The Reading of Books and the Reading of Literature

The Art of Compiling > Early Modern Compiling

Compilatio was a dominant form of literary and non-literary writing in the medieval period, beginning in the thirteenth century. Medieval compilations were sophisticated forms of literary, religious, and philosophical writing. Compilations are derivative in a positive sense: texts designated as such are made up of other texts; compilers artfully rearrange preexisting materials to form new works.

 

Before writers could compile a text, they would need a storehouse of stories, quotations, or biblical passages to include in their compositions.
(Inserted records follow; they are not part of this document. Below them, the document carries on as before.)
{"formula": "Cd3Zn2Se2Te3", "sg": "Imm2", "xc": "HSE12s", "theoretical energy band gap [eV]": 1.54}
{"formula": "(010)-oriented monoclinic Pd4CuSn surface", "sg": "C2/m", "case": "8.6 Å film", "xc": "LDA", "theoretical energy band gap [eV]": 0.00}
{"formula": "WAu5Pd2", "sg": "Fmmm", "xc": "r²SCAN", "theoretical energy band gap [eV]": 0.00}
{"formula": "monoclinic TiPd2", "sg": "C2/m", "xc": "HISS", "theoretical energy band gap [eV]": 0.00}
{"formula": "orthorhombic YMn2PN", "sg": "Cmcm", "xc": "HSE12s", "theoretical energy band gap [eV]": 0.00}
{"formula": "RhPtNiGa", "sg": "F-43m", "xc": "N12", "theoretical energy band gap [eV]": 0.00}
{"formula": "BaRh2In", "sg": "P63/mmc", "case": "(10-10) surface, 8.0 Å film", "xc": "HSE06", "theoretical energy band gap [eV]": 0.00}
{"formula": "monoclinic Ta3WSe8", "sg": "Cm", "case": "two-dimensional (2D) nanosheet, 2 layers", "xc": "HSE06+D3(BJ)", "theoretical energy band gap [eV]": 0.00}
{"formula": "(100)-oriented tetragonal Cs2IrFCl5 surface", "sg": "I4mm", "case": "14.2 Å film", "xc": "HSE06", "theoretical energy band gap [eV]": 1.19}
{"formula": "(110)-oriented tetragonal Sc3PdNi2 surface", "sg": "P4/mmm", "case": "9.0 Å film", "xc": "HSE06", "theoretical energy band gap [eV]": 0.00}
{"formula": "Mg3Zr4", "sg": "P63/m", "case": "(0001) surface, 12.4 Å film", "xc": "HSE06", "theoretical energy band gap [eV]": 0.00}
{"formula": "monoclinic BiSbSeTe2", "sg": "Cm", "case": "two-dimensional (2D) nanosheet, 1 layer", "xc": "r²SCAN+D3(BJ)", "theoretical energy band gap [eV]": 0.90}
{"formula": "monoclinic ZrSn2S4Se2", "sg": "C2/m", "xc": "HSE06+D3", "theoretical energy band gap [eV]": 1.33}
{"formula": "trigonal PtSSe", "sg": "P-3m1", "case": "two-dimensional (2D) nanosheet, 4 layers", "xc": "HSE06+D3(BJ)", "theoretical energy band gap [eV]": 0.62}
{"formula": "(001)-oriented monoclinic RbHgSbSe3 surface", "sg": "P21/c", "case": "8.4 Å film", "xc": "HSE06", "theoretical energy band gap [eV]": 2.30, "experimental value": "bulk RbHgSbSe3 (P21/c): band gap 1.7 eV (powder, diffuse reflectance)"}
{"formula": "(10-10)-oriented hexagonal ZrCoZn surface", "sg": "P-62m", "case": "11.7 Å film", "xc": "PBEsol", "theoretical energy band gap [eV]": 0.00}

Early modern miscellanies and commonplace books are a treasure trove of extracted material to be used in future compositions. Moreover, these books are compilations themselves, as they gather together a variety of texts and literary forms in a sometimes more, sometimes less, organized fashion.

 

Columbia University holds three fine fifteenth- and sixteenth-century manuscript miscellanies, which can be read in terms of compilation. One is Arthur Golding's A Morall Fabletalke, an anthology of beast fables, which was augmented by later readers, and a fifteenth-century commonplace book that contains sayings of the philosophers and the words of a good horse. The RBML also holds a less organized sixteenth-century specimen, which contains household accounts, copies of letters, the most notable of which is from one William Somers. (The letter is pictured here.) Somers may or may not be the famously possessed Nottingham man who was the subject of a series of pamphlets.